## Work instructions
Please copy out the entries below exactly, beginning with the line that contains "hexagonal LuNiP [P6_3/mmc]" and ending with the line that contains "tetragonal Ra2PdUO6 [I4/m]", and include nothing outside that span.

## Supplied records
========

First-principles data

orthorhombic Cs3FeO4 [Pba2] by r²SCAN+U -> density 2.50 g/cm³
CsNaF2 [Pna21] by r2SCAN -> density 3.48 g/cm³, E_hull (compound itself excluded from the hull) 100 meV per atom, E_coh 3.68 eV atom⁻¹
tetragonal Zn2SiS4 [I-4] by PBE -> calculated band gap 2.5 eV
triclinic Rb2CuP3S9 [P1] by HSEsol -> V/N 28 Å3/atom
tetragonal cuprous ferrite [I-4m2] by r2SCAN -> density 4.51 g/cm³, E_coh 4.71 eV atom⁻¹ [expt.: CuFeO2 (delafossite, R-3m): density = 5.41 g/cm³]
triclinic B7PO12 [P1] by PBE -> V/N 29 Å3/atom
monoclinic TaNF [C2] by r2SCAN (remark: the magnetic order is undecided) -> max. atomic moment 0.37 μB, magnetisation μ_0M 0.00 T, absolute DOS spin polarization at E_F 0.0 %
monoclinic Na3Tc2PdAs3 [P2_1/m] by r2SCAN -> E_hull (compound itself excluded from the hull) 22 meV per atom, N(E_F) 0.42 per eV per atom
monoclinic Sr2ZrCl8 [C2/c] by r²SCAN+rVV10 -> density 2.85 g/cm³, E_coh 4.39 eV atom⁻¹
hexagonal Mn3Co3As2S [P-62m] by PBE -> net magnetization 0.9 μB per atom
cubic Rb2AuRhCl6 [Fm-3m] by r²SCAN+rVV10 -> density 4.60 g/cm³, E_hull (compound itself excluded from the hull) 81 meV per atom, E_coh 3.25 eV atom⁻¹
triclinic CaZrSiO5 [P-1] by r2SCAN -> shear elastic modulus 67 GPa, tensile modulus 168 GPa
hexagonal LuNiP [P6_3/mmc] by r2SCAN -> density 9.23 g/cm³, E_hull (compound itself excluded from the hull) -71 meV per atom, E_coh 5.41 eV atom⁻¹, N(E_F) 0.38 per eV per atom
orthorhombic Ni2SiP [Pmn2_1] by r2SCAN -> compression modulus 163 GPa
monoclinic Ca2AlF7 [Cc] by PBE -> net magnetization 0.0 μB per atom
monoclinic bismuth oxide [C2] by PBE -> formation energy from the elements -1.1 eV atom⁻¹ [expt.: Bi2O3 (P21/c): formation enthalpy = -577 kJ/mol (298 K)]
Mn9O8F2 [Amm2] by r²SCAN+U -> max. atomic moment 4.08 μB, magnetisation μ_0M 0.23 T, energy of the lowest non-ferromagnetic order relative to the ferromagnetic state -118 meV per magnetic atom
tetragonal ReSeI [I-4m2] by optB86b-vdW -> density 9.04 g/cm³, E_hull (compound itself excluded from the hull) 357 meV per atom
tetragonal Ra2PdUO6 [I4/m] by HSE06 -> calculated band gap 2.8 eV
rhombohedral nickel orthotellurate [R3] by r²SCAN+rVV10 -> formation energy from the elements -1.2 eV atom⁻¹ [expt.: formation enthalpy = -1265 kJ/mol (powder, 298 K, transpiration vapour pressure)]
orthorhombic Na2S·5H2O [Cmcm] by r²SCAN+rVV10 -> V/N 9 Å3/atom [expt.: volume = 9.79 Å³/atom (diffraction)]
Au2CrO4 [I41/a] by PBE -> calculated band gap 1.3 eV
defect chalcopyrite HgAl2S4 by HSE06 -> calculated band gap 3.1 eV
LiNi2Si2 [P-3m1] by r2SCAN -> formation energy from the elements -0.5 eV atom⁻¹
orthorhombic EuRhIn2 [Cmcm] by r2SCAN -> net magnetization 1.7 μB per atom
orthorhombic Cs4RbGdTe4 [I222] by PBE -> net magnetization 0.7 μB per atom
hexagonal NaBaP [P-62m] by evGW0 from r²SCAN -> E_g^dir (evGW₀) 1.91 eV
tetragonal V4MoC4 [I4/m] by r2SCAN -> V/N 10 Å3/atom
hexagonal KCdSb [P6_3/mmc] by r²SCAN+rVV10 -> density 4.52 g/cm³, E_hull (compound itself excluded from the hull) 29 meV per atom, E_coh 2.17 eV atom⁻¹
cubic YNi5 [F-43m] by PBE -> V/N 13 Å3/atom [expt.: YNi5 (P6/mmm): volume = 13.58 Å³/atom (diffraction)]
MgRh6As4 [P-6m2] by r2SCAN -> compression modulus 191 GPa
SmRh2 [Fd-3m] by PBE -> formation energy from the elements -0.7 eV atom⁻¹ [expt.: formation enthalpy = -197 kJ/mol (by direct synthesis calorimetry)]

========

## Answer to this problem
hexagonal LuNiP [P6_3/mmc] by r2SCAN -> density 9.23 g/cm³, E_hull (compound itself excluded from the hull) -71 meV per atom, E_coh 5.41 eV atom⁻¹, N(E_F) 0.38 per eV per atom
orthorhombic Ni2SiP [Pmn2_1] by r2SCAN -> compression modulus 163 GPa
monoclinic Ca2AlF7 [Cc] by PBE -> net magnetization 0.0 μB per atom
monoclinic bismuth oxide [C2] by PBE -> formation energy from the elements -1.1 eV atom⁻¹ [expt.: Bi2O3 (P21/c): formation enthalpy = -577 kJ/mol (298 K)]
Mn9O8F2 [Amm2] by r²SCAN+U -> max. atomic moment 4.08 μB, magnetisation μ_0M 0.23 T, energy of the lowest non-ferromagnetic order relative to the ferromagnetic state -118 meV per magnetic atom
tetragonal ReSeI [I-4m2] by optB86b-vdW -> density 9.04 g/cm³, E_hull (compound itself excluded from the hull) 357 meV per atom
tetragonal Ra2PdUO6 [I4/m] by HSE06 -> calculated band gap 2.8 eV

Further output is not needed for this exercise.